Soccer and hockey are very popular for boys and girls of all ages and over here moms and dads are actively involved. I can’t actually think of a single instance of there being a “soccer mom” on the sidelines or assisting in the running of the team, where there wasn’t a “soccer dad” doing the training, practice, refereeing and so on.
I think the key difference is that When Brits get involved in team sports they want to play something that goes on pretty much uninterrupted for over an hour and where almost all players will stay on the field from start to finish unless they’re carted off through injury or sent off for committing a foul.
Soccer, both forms of rugby, Twenty20 cricket and hockey all fit into that mindset.
My home town did set up an American Football team and got plenty of spectators, but it had a huge problem retaining players. There was no shortage of people who wanted to try the game, but our Sports Billys (Jocks in American lingo) expect to be on the pitch for the entire duration of a match and they can’t stand interruptions in play or being sat on a bench.
They couldn’t cope with the idea of a three hour game with the ball being in play for less than 60 minutes.
One guy I was at university with, commented on a sullen Italian soccer player called Ravanelli who played for Middlesbrough FC. This guy pretty much stood around for 85 out of the 90 minutes on the soccer field waiting for the ball to come to him, while the Brazilian counterpart Juninho in the same team would be running from one end of the pitch to the other and back, chasing the action for the full ninety minutes.
But, once in a blue moon, the ball would arrive at Ravanelli’s feet and he’d actually start to play like an international soccer star. For about 30 seconds. Then, he’d lose the ball, and just stop moving.
My friend drily observed, Ravanelli had the perfect temprament (if not the physique) for American Football. I think that’s a bit unfair.
He was more suited to Test Cricket.
If you look in the crowd during a typical English Premier League match, you won’t find many women in the stands. The chants alone would drive most women away.
Fugettaboutit!
The real sport is Team Handball, so popular in rest of the world. Sorta between soccer and basketball. Dynamic game, artistry, lotsa goals and much safer than fooootball.

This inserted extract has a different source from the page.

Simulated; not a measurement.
{"step": "MoOCl4* → MoCl4* + O*", "covered_by": "Cl*, 9 in the cell, or 8.0 a nm²", "face": "Mo(110)", "about": "Part of a network of reactions for the thermal atomic layer deposition of Mo on itself. The slab was cut from the crystal at rev-vdW-DF2's lattice (a = 3.149 Å), and is 6.7 Å thick, with its lowest 50% of atoms held. In rev-vdW-DF2's tests of this slab with Cl, CO and an adatom, a finer k-mesh than the energies' moved an energy of adsorption by up to 0.03 eV (1.5%), a wider cell (where the site was the same) by 0.02 eV (0.8%), and more held layers by 0.02 eV (0.9%), where the percentages are of those energies' mean size. ", "method": "Plane-wave PAW DFT in our DFT code. rev-vdW-DF2 made the structures and vibrations, from starts that learned potentials proposed, and r²SCAN+rVV10, optB88-vdW and RPBE are single points on those structures. optB88-vdW is close kin to rev-vdW-DF2, so their agreement shows little. RPBE has no dispersion, so it binds large fragments too weakly, to the slab and to each other. A star marks what is adsorbed. Energies are electronic, with no zero-point energy unless they say so. PET-MAD ran with D3 dispersion. The slab is Mo64, with its lowest 32 atoms held, in a cell of 1.12 nm² by 25 Å, with a dipole correction. Its k-mesh is 2×2 shifted for structures and 3×3 for energies, which are extrapolated from a Gaussian smearing of 0.2 eV. Each energy had a search for lower electronic states. rev-vdW-DF2's also tested for a magnet, and the other methods have spin only where it found one. In a bond or a structure the slab's atoms are marked (s) and the layer's (l), and z is from the slab's highest atom under the layer alone. Atoms count as bonded within 1.22 times the sum of their covalent radii plus 0.1 Å, and hollows of different stacking aren't told apart. The layer's copies are spectators, and whatever the equation names is added to them. Every structure has that same count, which stay whole on the slab but are arranged anew, and its energy is taken against the layer alone, as its own search arranged it, which needn't be the lowest way. What is added can squeeze the spectators into the rest of a small cell, which can cost more than on a wide face at this coverage. Only a metal atom that is added, bare or in a complex, may bond to spectators, and not if one of its ligands is their like. Any other bond to one counts as another species, and so as another step. Whether such a layer would form, or last at a process's temperature, isn't tested here. Each reactant and product is at its lowest found, in a cell of its own with the whole layer. A lower form of MoOCl4* may lie behind a barrier.", "the_layer_alone_in_rev-vdW-DF2": {"copies_by_their_bonds": {"Cl to 3 Mo": 8, "Cl to 4 Mo": 1}}, "search": "The learned potential PET-MAD began 18 scans and 40 guesses with the bonds half made, tried tops in 80 further arrangements of the spectators, and refined the lowest. DFT tried 2 of its lowest paths, and a lower one may exist. Moves between sites, of the spectators too, are taken to be faster than the step.", "known_errors": ["Against 15 barriers of small molecules on Ru, Rh, Ir and NiAl, derived from measurements (three are those of functionals that match molecular beams, one of them RPBE), the mean absolute error was 0.41 eV (46% of the mean size) in rev-vdW-DF2, 0.50 (55%) in r²SCAN+rVV10, 0.35 (39%) in optB88-vdW and 0.16 (18%) in RPBE. On average rev-vdW-DF2 put the 7 from the gas 0.56 eV (77%) too low, the 5 splittings on the surface 0.29 eV (31%) too low and the 3 recombinations 0.28 eV (22%) too high. In rev-vdW-DF2, 29 differences between them of over 0.2 eV (0.87 on average) were 58% off, and 86% had the right sign. So rev-vdW-DF2 missed our pass mark (0.2 eV and 25%, with differences under 50% off and 85% right in sign). RPBE met it. Trends between faces are barely tested. No measured case had a halogen, a precursor or a large ligand, or was on Mo or a silicide.", "In all 26 whole reactions that were checked against tabulated enthalpies (of metal halides, carbonyls and RuO₄), all four methods put the way from the gaseous precursor to the film too far uphill, by a mean 1.6 to 1.9 eV a molecule (47% to 57% of the mean size). Their spread doesn't show this error, and how it's shared among the steps is unknown.", "That check is of clean faces. Among spectators only two values were checked, water's binding among O on Ru and CO's barrier to burning among O on Rh (with 0.44 of a layer, against the measured 0.5), and the mean absolute error was 0.18 eV (20% of the mean size) in rev-vdW-DF2, 0.33 (37%) in r²SCAN+rVV10, 0.18 (21%) in optB88-vdW and 0.27 (30%) in RPBE. These are too few for a pass.", "A lower arrangement may exist. For 28 of 280 early fragments on covered faces, a saddle's descent lay over 0.07 eV below the search's state: for two large precursors by about 1 eV, or a third of their binding, and otherwise by up to 0.4 eV.", "Of 161 random states and tops on covered faces, a search twice as long from another seed found one lower by over 0.1 eV for 29 (18%), by 1.12 eV at most, and only a higher one for 25. It found one for 1 of the 2 that had none.", "In 14 random cases with no spin in the narrower cells, VASP's r²SCAN+rVV10 gave the saddles' heights over their two ends within 0.008 eV of this program's on average (1.0% of their mean size), and 0.04 eV at worst."], "outcome": "The top is a saddle that was converged on DFT's forces, with a negative curvature along its mode. DFT relaxations from its two sides gave the structures before and after it.", "top_above_the_reactants_eV": {"covered": {"rev-vdW-DF2": 0.46, "r²SCAN+rVV10": 0.42, "optB88-vdW": 0.43, "RPBE": 0.05, "range": "0.41 eV, 121% of their mean size (0.04 eV without RPBE)"}, "clean": {"rev-vdW-DF2": 0.16, "r²SCAN+rVV10": 0.18, "optB88-vdW": 0.12, "RPBE": 0.12}}, "top_above_the_free_molecule_eV": {"covered": {"rev-vdW-DF2": -0.87, "r²SCAN+rVV10": -1.61, "optB88-vdW": -1.0, "RPBE": 0.88, "range": "2.49 eV, 228% of their mean size (0.74 eV without RPBE)", "signs": "differ"}, "clean": {"rev-vdW-DF2": -5.92, "r²SCAN+rVV10": -6.61, "optB88-vdW": -5.86, "RPBE": -3.76}}, "rise_of_the_top_from_the_clean_face_eV": {"rev-vdW-DF2": 5.05, "r²SCAN+rVV10": 5.0, "optB88-vdW": 4.87, "RPBE": 4.64, "range": "0.41 eV, 8% of their mean size (0.18 eV without RPBE)", "signs": "agree"}, "rates": {"about": "By transition-state theory, at kT/h over the highest in free energy of the top and the two sides, with no tunnelling, diffusion or count of equivalent paths. Where two fragments meet, a constant is per site, and is to be multiplied by both coverages. The adsorbate's atoms vibrate harmonically on a rigid slab, with imaginary modes and those under 50 cm⁻¹ raised to that, which understates the entropy of what is loosely bound. They leave out the layer's own vibrations and the entropy of its arrangements. The products apart have no energy here, so no rise to them is counted.", "°C": [200, 300, 400], "forward": {"rev-vdW-DF2_zero_point_change_to_the_top_eV": -0.01, "rev-vdW-DF2_prefactor_over_the_top_at_300_°C_per_s": "1.5e+13", "log10_rate_constant_per_s": {"rev-vdW-DF2": [8.4, 9.3, 9.9], "r²SCAN+rVV10": [8.8, 9.6, 10.1], "optB88-vdW": [8.7, 9.5, 10.1], "RPBE": [12.7, 12.8, 12.9], "range": [4.3, 3.5, 3.0], "range_without_RPBE": [0.4, 0.3, 0.2]}}, "from_the_gas": {"about": "Of an ideal gas that is trapped at every collision, and then either leaves or takes this step, on 15 sites a nm². It assumes a free way to where the path begins, which may be a ready hole in the layer, so the real chance may be orders of magnitude lower.", "collisions_per_site_and_s_at_10_Pa": [5100.0, 4600.0, 4300.0], "log10_chance_per_collision_if_the_way_in_is_free": {"rev-vdW-DF2": [0.0, 0.0, 0.0], "r²SCAN+rVV10": [0.0, 0.0, 0.0], "optB88-vdW": [0.0, 0.0, 0.0], "RPBE": [-14.4, -12.6, -11.2], "range": [14.4, 12.6, 11.2], "range_without_RPBE": [0.0, 0.0, 0.0]}}}, "in_rev-vdW-DF2": {"apart": {"MoOCl4*": "Cl to 1 Mo; O to 3 Mo", "MoCl4*": "Mo to 4 Mo; Cl to 1 Mo (×3)"}, "along_the_path": {"before": {"eV_against_the_top_on_the_structures_mesh": -0.43, "parting_Mo1–O6_Å": 2.02, "bonded": "Cl to 1 Mo; O to 3 Mo"}, "top": {"eV_against_the_top_on_the_structures_mesh": 0.0, "parting_Mo1–O6_Å": 2.91, "bonded": "Cl to 1 Mo; O to 3 Mo"}, "after": {"eV_against_the_top_on_the_structures_mesh": -0.06, "parting_Mo1–O6_Å": 3.74, "bonded": "Cl to 1 Mo; O to 3 Mo"}}, "at_the_top": {"bonds_to_the_slab_Å": {"Cl4–Mo(s)": [2.48], "O6–Mo(s)": [2.05, 2.06, 2.06]}, "own_bonds_Å": {"Mo1–Cl2": 2.28, "Mo1–Cl3": 2.26, "Mo1–Cl4": 2.42, "Mo1–Cl5": 2.25}, "bader_charge_e": -1.38, "bader_charges_e": {"Mo1": 1.62, "Cl2": -0.48, "Cl3": -0.44, "Cl4": -0.56, "Cl5": -0.44, "O6": -1.08}, "work_function_eV": {"the_layer_alone": 4.59, "with_it": 5.51}, "moment_of_the_cell_μB": 2.41, "wavenumbers_cm-1": "35i 9 30 56 63 82 90 95 116 126 173 285 365 378 390 410 422 477", "to_the_nearest_spectators_Å": ["O6–Cl(l) 2.90", "Cl4–Cl(l) 3.15", "Cl2–Cl(l) 3.18"], "structure_Å": "Mo1 0.00 0.00 3.73; Cl2 1.62 -1.44 4.44; Cl3 0.79 1.88 4.70; Cl4 -1.37 1.25 2.18; Cl5 -1.76 -0.68 4.96; O6 0.80 -0.28 0.95; Mo(s) -1.50 1.34 -0.30; Mo(s) -0.54 -1.20 -0.31; Mo(s) 2.24 -1.29 -0.12; Mo(s) 1.22 1.28 -0.31; Cl(l) 3.60 -0.13 1.72; Cl(l) -3.91 3.05 1.67; Cl(l) 1.59 -3.00 1.66"}}, "notes": ["MoOCl4* is bound differently on the clean face (Mo to 4 Mo; Cl to 3 Mo (×2); Cl to 2 Mo; O to 3 Mo), so the two faces' values are of unlike states.", "The two faces' tops are bound in unlike ways, so their difference includes a change of path.", "In RPBE the reactant lies above the free molecule at this structure, so barriers and rates from that state mean little there."], "doubts": ["The barrier to getting through the layer from the gas wasn't calculated, and may be what limits this step.", "Some of these results are doubtful; see the notes after them."], "notes_on_the_results": {"doubts": ["MoOCl4* has a rearranged layer or slab, and by themselves those relax to 0.64 eV above the reference layer in rev-vdW-DF2. That may be the cost of making room, or the search may have missed a lower surface, so its energy may be up to that much too high.", "In rev-vdW-DF2 1 of 7 starts of MoOCl4* didn't stay as they were. The lowest of those became MoOCl3* + Cl*, 0.20 eV above the given state, which may be short-lived.", "In rev-vdW-DF2 2 of 4 starts of MoOCl4* on the clean face didn't stay as they were. The lowest of those became MoOCl2* + 2 Cl*, 1.17 eV below the given state, which may be short-lived.", "On PET-MAD 63 of 64 starts of MoOCl4* on the clean face broke up, so it may split as it lands. Its state is only the lowest that stayed whole.", "MoCl4* has a rearranged layer or slab, and by themselves those relax to 0.98 eV above the reference layer in rev-vdW-DF2. That may be the cost of making room, or the search may have missed a lower surface, so its energy may be up to that much too high.", "In rev-vdW-DF2 4 of 6 starts of MoCl4* didn't stay as they were. The lowest of those bonded to a spectator, or changed or pushed off one, 0.40 eV below the given state, which may be short-lived.", "In rev-vdW-DF2 4 of 5 starts of MoCl4* on the clean face didn't stay as they were. The lowest of those became MoCl2* + 2 Cl*, 0.98 eV below the given state, which may be short-lived.", "On PET-MAD 63 of 64 starts of MoCl4* on the clean face broke up, so it may split as it lands. Its state is only the lowest that stayed whole.", "The top has a rearranged layer or slab, and by themselves those relax to 0.64 eV above the reference layer in rev-vdW-DF2. That may be the cost of making room, or the search may have missed a lower surface, so its energy may be up to that much too high."]}, "run_times": ["a search for a fragment's layers with the learned potential PET-MAD (80 atoms): 1,005 s on 16 vCPUs (AMD EPYC).", "anneals by molecular dynamics, and relaxations with a learned potential, and not DFT (73 atoms): 76 s on one shared H100.", "relaxations with a learned potential, and not DFT (73 atoms): 2 s on one shared H100.", "rev-vdW-DF2 relaxation of a slab in our DFT code, 5 runs (73 atoms): 45 to 73 s each on 16 vCPUs (AMD EPYC).", "rev-vdW-DF2 single point on a slab in our DFT code, with a search for lower electronic states, 4 runs (73 to 79 atoms): 20 to 320 s each on 16 vCPUs (AMD EPYC).", "a search for a fragment's poses with the learned potential PET-MAD (70 atoms): 375 s on 16 vCPUs (AMD EPYC).", "a search for a step's saddles with the learned potential PET-MAD, 2 runs (70 to 79 atoms): 987 to 1,803 s each on 16 vCPUs (AMD EPYC).", "a search for a fragment's poses among spectators with the learned potential PET-MAD (79 atoms): 235 s on 16 vCPUs (AMD EPYC).", "rev-vdW-DF2 search for a saddle and its ends in our DFT code, with the learned potential PET-MAD choosing the steps (79 atoms): 2,318 s on 16 vCPUs (AMD EPYC).", "r²SCAN+rVV10 single point on a slab in our DFT code, with a search for lower electronic states, 2 runs (73 to 79 atoms): 122 to 301 s each on 16 vCPUs (AMD EPYC).", "optB88-vdW single point on a slab in our DFT code, with a search for lower electronic states, 2 runs (73 to 79 atoms): 48 to 203 s each on 16 vCPUs (AMD EPYC).", "RPBE single point on a slab in our DFT code, with a search for lower electronic states, 2 runs (73 to 79 atoms): 36 to 163 s each on 16 vCPUs (AMD EPYC).", "rev-vdW-DF2 force constants of an adsorbate by finite differences in our DFT code (79 atoms): 925 s on 16 vCPUs (AMD EPYC)."]}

My home county of Kent, in England, has all manner of folk sports that have been around since the Middle Ages, and feature a bat and ball.
One I used to play in my leafy Kentish village, was bat and trap, which is little-known and is mainly kept alive by village pub teams. The other, a far more common game, is rounders... which is like American baseball in many respects and in fact was referred to as "Base Ball" as long ago as the mid 18th Century.